* _Exercise prompt_:
Within the listing below, the lines to output run from the one containing "A: The work function is 3.45 eV." through the one containing "A: The work function is 3.58 eV."; copy them exactly and nothing else.

═══ Data excerpts ═══

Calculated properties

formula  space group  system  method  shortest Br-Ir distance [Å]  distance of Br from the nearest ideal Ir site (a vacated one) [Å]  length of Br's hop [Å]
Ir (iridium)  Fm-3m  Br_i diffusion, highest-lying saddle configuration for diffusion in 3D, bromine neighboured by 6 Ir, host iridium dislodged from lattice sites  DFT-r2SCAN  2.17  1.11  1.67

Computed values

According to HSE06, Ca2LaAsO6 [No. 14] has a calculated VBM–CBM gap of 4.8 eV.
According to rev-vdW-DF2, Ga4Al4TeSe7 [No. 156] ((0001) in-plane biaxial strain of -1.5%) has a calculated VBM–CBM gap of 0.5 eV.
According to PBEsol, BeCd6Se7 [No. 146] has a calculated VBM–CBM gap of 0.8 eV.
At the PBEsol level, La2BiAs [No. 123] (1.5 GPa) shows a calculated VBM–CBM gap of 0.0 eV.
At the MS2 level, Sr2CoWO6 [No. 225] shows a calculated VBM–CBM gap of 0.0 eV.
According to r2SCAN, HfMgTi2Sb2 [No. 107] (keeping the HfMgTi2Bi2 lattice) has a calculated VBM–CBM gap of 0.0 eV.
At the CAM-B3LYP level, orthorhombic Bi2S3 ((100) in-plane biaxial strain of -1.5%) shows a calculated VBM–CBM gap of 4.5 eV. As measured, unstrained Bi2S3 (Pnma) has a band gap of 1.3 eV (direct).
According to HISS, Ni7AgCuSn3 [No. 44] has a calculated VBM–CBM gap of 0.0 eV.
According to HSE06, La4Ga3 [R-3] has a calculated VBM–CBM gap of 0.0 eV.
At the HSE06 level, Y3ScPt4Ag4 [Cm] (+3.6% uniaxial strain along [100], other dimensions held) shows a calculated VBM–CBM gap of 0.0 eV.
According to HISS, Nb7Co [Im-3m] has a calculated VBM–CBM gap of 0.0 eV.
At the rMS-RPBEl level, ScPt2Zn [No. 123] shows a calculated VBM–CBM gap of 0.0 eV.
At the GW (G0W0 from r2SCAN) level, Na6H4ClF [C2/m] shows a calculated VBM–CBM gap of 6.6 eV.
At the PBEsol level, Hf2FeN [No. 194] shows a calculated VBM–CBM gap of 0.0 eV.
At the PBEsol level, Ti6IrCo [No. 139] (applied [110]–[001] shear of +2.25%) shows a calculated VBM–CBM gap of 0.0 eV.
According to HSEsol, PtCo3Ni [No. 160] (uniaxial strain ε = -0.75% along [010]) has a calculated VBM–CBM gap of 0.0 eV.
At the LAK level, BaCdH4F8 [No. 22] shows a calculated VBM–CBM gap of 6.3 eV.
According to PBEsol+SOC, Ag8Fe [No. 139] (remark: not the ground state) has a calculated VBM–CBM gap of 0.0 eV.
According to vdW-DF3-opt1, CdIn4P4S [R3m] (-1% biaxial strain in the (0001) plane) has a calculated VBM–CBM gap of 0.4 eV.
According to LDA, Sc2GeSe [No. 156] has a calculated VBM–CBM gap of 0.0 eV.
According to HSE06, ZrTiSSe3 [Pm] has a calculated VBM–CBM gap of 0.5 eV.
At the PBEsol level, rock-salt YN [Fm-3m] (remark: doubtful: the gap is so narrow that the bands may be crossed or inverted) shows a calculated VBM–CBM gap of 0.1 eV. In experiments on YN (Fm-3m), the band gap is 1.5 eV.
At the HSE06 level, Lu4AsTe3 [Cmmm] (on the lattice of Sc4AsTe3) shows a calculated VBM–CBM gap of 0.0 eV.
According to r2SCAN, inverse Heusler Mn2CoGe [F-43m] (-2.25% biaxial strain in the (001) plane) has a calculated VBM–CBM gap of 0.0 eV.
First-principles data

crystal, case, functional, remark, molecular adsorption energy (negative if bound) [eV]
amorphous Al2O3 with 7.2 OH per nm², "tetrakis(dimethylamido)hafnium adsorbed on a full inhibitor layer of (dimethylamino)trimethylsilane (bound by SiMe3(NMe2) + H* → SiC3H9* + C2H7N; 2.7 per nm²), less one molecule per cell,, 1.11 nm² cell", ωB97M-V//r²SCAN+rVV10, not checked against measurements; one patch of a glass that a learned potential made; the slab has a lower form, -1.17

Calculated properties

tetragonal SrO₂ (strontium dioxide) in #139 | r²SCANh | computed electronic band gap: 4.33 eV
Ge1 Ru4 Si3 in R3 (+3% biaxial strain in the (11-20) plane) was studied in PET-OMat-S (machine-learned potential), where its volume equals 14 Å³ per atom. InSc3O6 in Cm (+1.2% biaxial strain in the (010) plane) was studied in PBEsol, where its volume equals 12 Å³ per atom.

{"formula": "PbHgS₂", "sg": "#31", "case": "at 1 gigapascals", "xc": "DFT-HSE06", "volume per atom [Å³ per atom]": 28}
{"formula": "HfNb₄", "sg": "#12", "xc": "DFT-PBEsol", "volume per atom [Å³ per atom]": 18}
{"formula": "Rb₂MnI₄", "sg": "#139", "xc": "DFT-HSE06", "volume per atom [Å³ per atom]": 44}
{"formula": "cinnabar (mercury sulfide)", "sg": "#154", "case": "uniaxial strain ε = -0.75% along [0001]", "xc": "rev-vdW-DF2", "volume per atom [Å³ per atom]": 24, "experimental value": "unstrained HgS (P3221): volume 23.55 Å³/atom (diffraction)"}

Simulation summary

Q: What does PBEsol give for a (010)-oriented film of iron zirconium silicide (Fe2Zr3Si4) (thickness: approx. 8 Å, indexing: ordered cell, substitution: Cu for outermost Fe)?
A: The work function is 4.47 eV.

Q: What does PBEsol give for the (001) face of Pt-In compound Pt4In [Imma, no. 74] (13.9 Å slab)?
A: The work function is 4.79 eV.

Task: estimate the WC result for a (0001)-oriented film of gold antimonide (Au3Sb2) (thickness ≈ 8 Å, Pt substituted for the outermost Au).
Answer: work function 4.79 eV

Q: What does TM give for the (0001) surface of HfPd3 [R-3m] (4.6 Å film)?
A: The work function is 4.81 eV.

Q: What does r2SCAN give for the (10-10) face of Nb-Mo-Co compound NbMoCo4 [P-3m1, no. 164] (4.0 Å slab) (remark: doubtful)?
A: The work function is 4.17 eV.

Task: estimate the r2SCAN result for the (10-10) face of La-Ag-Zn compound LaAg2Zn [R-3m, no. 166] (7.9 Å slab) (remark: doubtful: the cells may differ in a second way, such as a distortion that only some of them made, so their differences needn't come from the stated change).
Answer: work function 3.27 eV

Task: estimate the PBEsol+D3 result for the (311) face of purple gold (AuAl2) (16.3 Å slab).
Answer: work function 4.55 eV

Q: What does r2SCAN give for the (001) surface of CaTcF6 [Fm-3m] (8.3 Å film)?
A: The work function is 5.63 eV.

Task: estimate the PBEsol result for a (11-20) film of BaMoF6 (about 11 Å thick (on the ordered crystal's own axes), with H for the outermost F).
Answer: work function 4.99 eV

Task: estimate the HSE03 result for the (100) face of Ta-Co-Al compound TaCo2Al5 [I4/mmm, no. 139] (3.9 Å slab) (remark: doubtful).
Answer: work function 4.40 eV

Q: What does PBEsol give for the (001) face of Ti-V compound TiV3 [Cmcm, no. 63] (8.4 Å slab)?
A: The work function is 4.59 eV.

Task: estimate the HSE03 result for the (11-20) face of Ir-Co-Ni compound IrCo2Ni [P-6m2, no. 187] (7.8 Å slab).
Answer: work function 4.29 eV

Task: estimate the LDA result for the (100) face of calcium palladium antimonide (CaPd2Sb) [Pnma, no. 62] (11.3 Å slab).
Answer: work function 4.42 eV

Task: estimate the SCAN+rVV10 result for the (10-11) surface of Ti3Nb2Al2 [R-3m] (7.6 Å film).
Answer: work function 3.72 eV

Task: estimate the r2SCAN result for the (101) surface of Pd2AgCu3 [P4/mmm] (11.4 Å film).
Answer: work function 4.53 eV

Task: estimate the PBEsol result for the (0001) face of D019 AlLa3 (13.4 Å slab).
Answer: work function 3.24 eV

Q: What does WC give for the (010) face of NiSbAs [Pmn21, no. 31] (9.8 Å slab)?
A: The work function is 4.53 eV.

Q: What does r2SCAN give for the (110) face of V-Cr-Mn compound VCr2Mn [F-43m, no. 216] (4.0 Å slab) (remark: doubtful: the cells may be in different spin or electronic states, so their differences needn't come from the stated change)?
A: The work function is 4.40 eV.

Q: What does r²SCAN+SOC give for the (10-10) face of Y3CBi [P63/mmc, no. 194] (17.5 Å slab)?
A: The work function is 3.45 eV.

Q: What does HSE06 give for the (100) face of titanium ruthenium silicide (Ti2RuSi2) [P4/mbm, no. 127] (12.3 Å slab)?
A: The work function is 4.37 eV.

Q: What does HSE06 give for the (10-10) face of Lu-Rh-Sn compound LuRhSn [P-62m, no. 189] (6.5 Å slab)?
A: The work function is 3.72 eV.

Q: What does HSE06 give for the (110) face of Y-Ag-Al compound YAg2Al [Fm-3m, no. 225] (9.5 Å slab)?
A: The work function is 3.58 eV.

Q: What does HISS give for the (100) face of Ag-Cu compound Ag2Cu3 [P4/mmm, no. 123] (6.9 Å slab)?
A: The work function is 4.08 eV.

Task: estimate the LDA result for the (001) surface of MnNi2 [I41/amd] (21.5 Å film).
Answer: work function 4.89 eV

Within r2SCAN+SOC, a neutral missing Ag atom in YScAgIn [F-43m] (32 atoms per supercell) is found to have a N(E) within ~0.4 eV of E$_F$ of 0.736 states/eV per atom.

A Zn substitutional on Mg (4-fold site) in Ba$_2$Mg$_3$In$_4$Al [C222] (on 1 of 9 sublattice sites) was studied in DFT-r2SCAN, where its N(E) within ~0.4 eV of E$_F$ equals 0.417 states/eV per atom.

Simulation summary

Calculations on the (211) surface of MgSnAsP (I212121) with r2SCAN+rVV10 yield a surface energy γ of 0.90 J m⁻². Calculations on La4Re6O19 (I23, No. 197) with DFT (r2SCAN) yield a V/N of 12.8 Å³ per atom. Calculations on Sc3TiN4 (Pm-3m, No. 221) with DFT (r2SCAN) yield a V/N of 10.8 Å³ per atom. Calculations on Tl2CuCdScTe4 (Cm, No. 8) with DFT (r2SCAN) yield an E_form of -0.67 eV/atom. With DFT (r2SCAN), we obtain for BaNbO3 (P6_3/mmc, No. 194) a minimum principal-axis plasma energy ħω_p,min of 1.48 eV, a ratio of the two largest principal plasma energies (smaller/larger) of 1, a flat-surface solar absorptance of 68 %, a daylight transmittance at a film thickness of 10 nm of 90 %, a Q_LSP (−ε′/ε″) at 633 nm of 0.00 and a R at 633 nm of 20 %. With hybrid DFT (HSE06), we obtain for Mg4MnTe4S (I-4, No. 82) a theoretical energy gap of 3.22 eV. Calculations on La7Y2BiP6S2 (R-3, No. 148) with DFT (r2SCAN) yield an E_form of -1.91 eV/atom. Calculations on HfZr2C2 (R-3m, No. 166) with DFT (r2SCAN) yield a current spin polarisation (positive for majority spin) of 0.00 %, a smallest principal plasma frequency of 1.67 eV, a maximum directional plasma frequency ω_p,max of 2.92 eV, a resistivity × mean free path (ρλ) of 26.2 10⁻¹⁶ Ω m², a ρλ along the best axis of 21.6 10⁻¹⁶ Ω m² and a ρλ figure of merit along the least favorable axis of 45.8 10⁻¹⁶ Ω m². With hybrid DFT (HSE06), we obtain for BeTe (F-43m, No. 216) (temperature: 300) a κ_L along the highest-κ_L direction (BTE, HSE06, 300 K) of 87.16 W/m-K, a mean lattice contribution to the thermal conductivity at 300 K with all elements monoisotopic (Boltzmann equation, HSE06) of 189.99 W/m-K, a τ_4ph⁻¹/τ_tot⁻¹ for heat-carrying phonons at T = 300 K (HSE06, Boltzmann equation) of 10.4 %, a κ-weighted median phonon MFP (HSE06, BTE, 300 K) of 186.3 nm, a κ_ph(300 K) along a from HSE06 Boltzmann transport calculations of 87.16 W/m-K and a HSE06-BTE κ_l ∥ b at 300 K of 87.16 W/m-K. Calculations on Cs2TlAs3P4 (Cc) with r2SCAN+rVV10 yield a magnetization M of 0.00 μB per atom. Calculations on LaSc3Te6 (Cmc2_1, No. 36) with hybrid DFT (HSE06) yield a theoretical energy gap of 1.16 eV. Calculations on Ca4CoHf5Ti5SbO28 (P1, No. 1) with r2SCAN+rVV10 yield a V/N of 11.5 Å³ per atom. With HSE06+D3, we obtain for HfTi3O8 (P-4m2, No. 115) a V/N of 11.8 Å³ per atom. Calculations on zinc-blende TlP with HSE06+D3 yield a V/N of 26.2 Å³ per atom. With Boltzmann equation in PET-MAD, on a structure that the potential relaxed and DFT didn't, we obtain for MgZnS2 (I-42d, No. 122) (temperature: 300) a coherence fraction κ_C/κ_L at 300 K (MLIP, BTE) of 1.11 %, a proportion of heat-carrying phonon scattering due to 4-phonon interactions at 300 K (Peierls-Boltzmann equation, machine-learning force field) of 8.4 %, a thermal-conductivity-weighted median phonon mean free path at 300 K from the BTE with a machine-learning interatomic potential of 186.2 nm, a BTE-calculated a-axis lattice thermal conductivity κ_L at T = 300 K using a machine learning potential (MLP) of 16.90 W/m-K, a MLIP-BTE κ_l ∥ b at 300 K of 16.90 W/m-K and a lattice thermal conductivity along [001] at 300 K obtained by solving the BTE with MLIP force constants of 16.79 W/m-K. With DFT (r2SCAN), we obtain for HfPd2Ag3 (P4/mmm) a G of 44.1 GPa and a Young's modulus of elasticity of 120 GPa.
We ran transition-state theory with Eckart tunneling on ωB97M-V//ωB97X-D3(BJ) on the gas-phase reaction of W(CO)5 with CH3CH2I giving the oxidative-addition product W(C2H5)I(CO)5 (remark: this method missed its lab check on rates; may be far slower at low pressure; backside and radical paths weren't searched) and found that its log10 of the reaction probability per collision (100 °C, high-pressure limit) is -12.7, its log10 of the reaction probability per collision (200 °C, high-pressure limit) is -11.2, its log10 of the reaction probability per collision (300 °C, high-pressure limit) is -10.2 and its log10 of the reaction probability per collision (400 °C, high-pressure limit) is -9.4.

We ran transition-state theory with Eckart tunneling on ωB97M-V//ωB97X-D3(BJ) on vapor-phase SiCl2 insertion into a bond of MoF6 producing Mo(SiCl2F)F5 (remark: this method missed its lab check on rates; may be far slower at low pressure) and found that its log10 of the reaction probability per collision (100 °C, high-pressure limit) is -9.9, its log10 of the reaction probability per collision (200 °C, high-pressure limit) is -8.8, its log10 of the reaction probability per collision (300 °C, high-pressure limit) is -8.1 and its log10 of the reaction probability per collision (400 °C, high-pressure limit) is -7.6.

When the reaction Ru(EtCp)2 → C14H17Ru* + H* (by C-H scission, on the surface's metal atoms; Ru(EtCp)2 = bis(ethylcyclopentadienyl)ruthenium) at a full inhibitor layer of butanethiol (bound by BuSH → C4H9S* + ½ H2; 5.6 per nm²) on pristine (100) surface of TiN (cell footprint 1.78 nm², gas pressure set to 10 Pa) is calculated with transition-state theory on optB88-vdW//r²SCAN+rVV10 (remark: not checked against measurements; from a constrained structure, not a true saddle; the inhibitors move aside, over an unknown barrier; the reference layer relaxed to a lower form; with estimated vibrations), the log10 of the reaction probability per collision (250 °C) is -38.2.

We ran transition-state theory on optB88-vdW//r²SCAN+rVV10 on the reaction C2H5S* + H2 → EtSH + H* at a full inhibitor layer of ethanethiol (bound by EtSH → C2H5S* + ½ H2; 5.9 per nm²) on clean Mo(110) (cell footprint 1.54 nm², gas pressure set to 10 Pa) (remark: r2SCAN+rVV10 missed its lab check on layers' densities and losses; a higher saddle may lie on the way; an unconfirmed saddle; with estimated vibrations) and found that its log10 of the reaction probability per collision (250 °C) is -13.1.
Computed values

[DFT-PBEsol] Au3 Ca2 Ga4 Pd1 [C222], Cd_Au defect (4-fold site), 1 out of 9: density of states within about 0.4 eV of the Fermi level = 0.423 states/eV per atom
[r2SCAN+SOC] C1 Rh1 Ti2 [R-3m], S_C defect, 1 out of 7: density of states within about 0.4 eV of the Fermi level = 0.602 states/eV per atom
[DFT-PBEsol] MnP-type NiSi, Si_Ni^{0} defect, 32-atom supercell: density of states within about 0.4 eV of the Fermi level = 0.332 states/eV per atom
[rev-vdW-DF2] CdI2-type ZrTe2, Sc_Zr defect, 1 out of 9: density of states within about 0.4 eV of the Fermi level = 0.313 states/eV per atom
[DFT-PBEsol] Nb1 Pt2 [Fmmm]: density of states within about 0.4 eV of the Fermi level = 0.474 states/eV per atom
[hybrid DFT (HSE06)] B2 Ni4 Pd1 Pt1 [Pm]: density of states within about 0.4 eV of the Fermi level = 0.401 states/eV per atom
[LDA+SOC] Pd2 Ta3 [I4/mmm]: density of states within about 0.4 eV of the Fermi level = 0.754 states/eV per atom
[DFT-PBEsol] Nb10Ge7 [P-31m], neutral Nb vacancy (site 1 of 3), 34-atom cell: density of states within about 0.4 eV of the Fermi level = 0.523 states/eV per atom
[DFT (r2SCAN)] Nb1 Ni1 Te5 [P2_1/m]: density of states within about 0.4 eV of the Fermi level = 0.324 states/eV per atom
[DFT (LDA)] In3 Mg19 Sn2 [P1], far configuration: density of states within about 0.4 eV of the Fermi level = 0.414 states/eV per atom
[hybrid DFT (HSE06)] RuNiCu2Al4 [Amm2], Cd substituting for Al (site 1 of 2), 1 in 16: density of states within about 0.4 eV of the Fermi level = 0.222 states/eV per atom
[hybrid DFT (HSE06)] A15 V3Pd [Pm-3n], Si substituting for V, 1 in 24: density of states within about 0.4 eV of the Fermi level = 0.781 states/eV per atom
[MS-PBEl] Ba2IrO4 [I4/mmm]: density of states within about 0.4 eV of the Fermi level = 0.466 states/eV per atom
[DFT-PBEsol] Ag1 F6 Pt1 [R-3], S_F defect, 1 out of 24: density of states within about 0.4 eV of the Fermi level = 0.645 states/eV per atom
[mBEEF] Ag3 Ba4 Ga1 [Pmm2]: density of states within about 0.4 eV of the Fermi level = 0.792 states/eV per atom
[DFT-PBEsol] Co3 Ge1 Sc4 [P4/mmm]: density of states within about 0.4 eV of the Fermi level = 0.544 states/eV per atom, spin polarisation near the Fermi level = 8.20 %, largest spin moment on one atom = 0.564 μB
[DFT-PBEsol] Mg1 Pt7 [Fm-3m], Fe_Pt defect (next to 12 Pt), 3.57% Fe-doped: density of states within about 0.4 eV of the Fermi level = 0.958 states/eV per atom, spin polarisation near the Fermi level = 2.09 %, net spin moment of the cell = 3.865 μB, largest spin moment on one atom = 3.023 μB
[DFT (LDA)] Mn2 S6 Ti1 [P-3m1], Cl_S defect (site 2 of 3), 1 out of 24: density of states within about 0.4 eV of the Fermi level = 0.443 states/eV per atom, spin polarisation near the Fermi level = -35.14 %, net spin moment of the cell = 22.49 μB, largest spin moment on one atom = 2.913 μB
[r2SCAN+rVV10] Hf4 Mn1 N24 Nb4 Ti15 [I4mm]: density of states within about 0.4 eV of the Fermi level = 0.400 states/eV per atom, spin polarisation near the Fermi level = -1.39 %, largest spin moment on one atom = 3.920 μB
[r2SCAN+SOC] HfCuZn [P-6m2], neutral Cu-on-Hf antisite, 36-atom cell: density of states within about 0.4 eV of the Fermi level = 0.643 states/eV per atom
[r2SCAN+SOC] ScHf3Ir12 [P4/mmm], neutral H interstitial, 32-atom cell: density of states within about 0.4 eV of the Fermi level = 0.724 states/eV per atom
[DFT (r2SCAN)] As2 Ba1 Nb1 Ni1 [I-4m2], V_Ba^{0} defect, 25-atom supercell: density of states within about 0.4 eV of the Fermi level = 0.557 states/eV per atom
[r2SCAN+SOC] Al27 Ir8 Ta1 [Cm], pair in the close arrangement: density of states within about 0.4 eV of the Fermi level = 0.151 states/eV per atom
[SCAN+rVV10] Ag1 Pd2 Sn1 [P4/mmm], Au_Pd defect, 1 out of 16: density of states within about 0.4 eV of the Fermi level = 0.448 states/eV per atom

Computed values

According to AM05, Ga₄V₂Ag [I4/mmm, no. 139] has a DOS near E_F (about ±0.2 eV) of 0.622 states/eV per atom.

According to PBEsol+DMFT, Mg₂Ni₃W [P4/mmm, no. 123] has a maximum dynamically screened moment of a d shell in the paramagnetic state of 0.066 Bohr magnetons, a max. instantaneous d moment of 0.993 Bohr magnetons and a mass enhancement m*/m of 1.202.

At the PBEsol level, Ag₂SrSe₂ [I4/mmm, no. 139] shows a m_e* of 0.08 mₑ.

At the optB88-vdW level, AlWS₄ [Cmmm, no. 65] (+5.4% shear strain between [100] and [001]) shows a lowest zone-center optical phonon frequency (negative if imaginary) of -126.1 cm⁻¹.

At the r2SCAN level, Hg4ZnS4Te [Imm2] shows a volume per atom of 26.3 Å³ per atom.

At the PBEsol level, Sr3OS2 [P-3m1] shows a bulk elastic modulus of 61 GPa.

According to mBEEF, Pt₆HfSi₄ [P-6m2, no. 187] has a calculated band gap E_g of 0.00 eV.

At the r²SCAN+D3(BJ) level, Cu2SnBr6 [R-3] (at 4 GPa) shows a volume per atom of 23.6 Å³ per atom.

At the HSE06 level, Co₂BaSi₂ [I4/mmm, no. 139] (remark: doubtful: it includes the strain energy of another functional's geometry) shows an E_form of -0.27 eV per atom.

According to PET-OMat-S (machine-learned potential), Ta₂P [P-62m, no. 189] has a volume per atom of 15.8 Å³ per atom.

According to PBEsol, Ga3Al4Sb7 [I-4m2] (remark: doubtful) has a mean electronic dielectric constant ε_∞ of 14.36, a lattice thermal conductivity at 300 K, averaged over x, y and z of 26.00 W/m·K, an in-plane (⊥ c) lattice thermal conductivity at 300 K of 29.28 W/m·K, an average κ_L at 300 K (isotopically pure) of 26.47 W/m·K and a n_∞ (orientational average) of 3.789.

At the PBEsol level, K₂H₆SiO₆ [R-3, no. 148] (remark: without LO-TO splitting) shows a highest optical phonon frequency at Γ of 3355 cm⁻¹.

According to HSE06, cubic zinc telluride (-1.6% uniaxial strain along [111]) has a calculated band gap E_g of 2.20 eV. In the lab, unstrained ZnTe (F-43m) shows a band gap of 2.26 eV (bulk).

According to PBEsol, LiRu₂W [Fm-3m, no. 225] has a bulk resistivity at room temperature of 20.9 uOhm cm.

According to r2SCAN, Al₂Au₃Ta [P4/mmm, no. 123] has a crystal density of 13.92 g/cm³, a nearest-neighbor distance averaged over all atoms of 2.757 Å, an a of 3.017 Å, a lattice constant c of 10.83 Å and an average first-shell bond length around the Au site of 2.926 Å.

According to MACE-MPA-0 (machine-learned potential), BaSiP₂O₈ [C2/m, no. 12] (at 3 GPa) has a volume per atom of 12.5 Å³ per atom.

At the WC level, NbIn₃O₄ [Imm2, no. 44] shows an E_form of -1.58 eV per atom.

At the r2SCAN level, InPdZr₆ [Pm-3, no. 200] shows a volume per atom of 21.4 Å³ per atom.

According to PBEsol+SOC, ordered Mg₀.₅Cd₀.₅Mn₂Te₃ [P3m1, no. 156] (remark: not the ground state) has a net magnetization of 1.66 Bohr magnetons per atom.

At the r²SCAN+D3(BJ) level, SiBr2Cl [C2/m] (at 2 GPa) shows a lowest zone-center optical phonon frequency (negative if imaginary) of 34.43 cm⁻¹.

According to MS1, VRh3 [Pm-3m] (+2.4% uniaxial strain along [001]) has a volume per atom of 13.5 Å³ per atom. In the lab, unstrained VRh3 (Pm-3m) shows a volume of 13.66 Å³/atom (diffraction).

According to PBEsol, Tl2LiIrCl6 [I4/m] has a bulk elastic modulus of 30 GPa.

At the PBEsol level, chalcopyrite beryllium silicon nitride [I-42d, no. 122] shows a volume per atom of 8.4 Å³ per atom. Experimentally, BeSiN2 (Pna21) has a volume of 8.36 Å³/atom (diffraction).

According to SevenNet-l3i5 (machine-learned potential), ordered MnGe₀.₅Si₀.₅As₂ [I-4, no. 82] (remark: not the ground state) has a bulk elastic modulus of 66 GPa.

═══

* _Problem solution_:
A: The work function is 3.45 eV.

Q: What does HSE06 give for the (100) face of titanium ruthenium silicide (Ti2RuSi2) [P4/mbm, no. 127] (12.3 Å slab)?
A: The work function is 4.37 eV.

Q: What does HSE06 give for the (10-10) face of Lu-Rh-Sn compound LuRhSn [P-62m, no. 189] (6.5 Å slab)?
A: The work function is 3.72 eV.

Q: What does HSE06 give for the (110) face of Y-Ag-Al compound YAg2Al [Fm-3m, no. 225] (9.5 Å slab)?
A: The work function is 3.58 eV.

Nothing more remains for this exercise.